INSTRUCTIONS FOR THE TASK
If a line in the data below includes the string "PBEsol", please return a copy of it.

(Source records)
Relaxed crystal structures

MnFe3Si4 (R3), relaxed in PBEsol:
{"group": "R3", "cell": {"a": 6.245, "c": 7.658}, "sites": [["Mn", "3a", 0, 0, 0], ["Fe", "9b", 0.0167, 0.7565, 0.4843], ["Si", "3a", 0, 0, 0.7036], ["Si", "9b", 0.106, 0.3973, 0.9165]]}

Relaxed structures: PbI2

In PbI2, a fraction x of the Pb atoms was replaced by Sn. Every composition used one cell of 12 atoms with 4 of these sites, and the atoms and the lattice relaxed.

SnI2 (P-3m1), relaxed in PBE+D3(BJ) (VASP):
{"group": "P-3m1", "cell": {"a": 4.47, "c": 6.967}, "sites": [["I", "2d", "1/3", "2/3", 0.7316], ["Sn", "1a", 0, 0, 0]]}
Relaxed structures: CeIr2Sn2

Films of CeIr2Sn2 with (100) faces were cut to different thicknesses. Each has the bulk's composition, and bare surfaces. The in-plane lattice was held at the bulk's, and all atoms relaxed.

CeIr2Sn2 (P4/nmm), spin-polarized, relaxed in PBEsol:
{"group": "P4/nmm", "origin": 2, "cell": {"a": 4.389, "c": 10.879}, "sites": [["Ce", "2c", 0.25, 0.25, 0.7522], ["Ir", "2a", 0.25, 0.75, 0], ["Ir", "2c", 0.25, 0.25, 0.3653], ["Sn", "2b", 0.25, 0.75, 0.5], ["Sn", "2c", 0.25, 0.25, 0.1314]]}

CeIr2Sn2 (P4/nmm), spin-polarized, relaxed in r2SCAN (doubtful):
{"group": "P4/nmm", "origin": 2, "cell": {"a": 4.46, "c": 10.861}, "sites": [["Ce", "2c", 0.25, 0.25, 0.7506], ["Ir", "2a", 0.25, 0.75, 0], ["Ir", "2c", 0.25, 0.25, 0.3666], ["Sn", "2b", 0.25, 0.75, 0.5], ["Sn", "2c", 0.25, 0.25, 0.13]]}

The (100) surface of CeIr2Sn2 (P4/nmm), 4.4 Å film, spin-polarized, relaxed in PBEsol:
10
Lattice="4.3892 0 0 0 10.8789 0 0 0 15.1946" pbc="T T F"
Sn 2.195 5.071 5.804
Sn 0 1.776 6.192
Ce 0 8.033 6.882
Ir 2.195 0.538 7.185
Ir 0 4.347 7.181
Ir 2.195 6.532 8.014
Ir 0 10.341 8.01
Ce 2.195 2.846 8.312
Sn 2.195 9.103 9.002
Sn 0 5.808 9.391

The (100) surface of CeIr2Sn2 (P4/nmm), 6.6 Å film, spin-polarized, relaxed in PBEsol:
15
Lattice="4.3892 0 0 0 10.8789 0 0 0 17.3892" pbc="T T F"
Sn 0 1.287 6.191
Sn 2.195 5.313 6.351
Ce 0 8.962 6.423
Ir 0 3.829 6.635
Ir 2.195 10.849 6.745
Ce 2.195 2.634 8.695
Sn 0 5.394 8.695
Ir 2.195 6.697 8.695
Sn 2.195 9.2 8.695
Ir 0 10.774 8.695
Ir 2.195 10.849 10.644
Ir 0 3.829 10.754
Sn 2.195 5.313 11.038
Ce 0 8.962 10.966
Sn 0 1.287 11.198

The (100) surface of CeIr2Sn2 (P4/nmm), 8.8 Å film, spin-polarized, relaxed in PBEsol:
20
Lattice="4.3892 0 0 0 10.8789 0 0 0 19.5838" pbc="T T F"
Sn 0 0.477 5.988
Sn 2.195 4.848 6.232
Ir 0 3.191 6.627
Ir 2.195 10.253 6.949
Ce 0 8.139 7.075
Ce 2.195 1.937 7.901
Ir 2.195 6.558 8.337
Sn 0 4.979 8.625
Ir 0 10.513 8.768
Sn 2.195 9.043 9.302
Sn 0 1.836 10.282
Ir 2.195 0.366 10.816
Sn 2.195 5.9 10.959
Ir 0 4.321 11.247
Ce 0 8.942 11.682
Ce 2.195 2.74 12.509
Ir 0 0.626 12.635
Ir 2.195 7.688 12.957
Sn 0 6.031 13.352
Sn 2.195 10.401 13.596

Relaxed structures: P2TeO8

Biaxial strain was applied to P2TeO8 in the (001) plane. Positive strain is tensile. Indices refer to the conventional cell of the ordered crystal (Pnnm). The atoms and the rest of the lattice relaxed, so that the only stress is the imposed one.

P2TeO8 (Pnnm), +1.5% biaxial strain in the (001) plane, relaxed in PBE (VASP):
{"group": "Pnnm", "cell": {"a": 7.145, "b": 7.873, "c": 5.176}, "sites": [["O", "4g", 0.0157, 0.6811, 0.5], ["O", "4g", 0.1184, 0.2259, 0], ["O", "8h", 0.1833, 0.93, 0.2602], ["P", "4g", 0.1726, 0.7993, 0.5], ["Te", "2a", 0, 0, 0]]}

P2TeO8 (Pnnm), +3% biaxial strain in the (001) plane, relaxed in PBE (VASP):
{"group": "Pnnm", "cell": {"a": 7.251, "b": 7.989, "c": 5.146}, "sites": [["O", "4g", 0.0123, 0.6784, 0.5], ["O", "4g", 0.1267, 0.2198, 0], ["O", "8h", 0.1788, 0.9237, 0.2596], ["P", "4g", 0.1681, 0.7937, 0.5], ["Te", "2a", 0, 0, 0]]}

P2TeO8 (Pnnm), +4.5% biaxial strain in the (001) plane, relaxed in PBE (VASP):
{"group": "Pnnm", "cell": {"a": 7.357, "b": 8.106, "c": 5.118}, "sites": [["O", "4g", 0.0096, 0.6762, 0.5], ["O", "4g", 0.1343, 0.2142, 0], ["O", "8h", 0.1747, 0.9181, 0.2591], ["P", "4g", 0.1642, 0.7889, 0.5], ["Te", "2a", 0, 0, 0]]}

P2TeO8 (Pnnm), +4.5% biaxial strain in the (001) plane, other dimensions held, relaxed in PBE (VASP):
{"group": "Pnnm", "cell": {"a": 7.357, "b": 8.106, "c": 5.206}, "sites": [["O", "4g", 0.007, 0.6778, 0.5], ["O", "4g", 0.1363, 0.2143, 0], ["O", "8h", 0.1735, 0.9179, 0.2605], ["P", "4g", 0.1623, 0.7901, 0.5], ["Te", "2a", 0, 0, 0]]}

PROBLEM SOLUTION
MnFe3Si4 (R3), relaxed in PBEsol:
CeIr2Sn2 (P4/nmm), spin-polarized, relaxed in PBEsol:
The (100) surface of CeIr2Sn2 (P4/nmm), 4.4 Å film, spin-polarized, relaxed in PBEsol:
The (100) surface of CeIr2Sn2 (P4/nmm), 6.6 Å film, spin-polarized, relaxed in PBEsol:
The (100) surface of CeIr2Sn2 (P4/nmm), 8.8 Å film, spin-polarized, relaxed in PBEsol:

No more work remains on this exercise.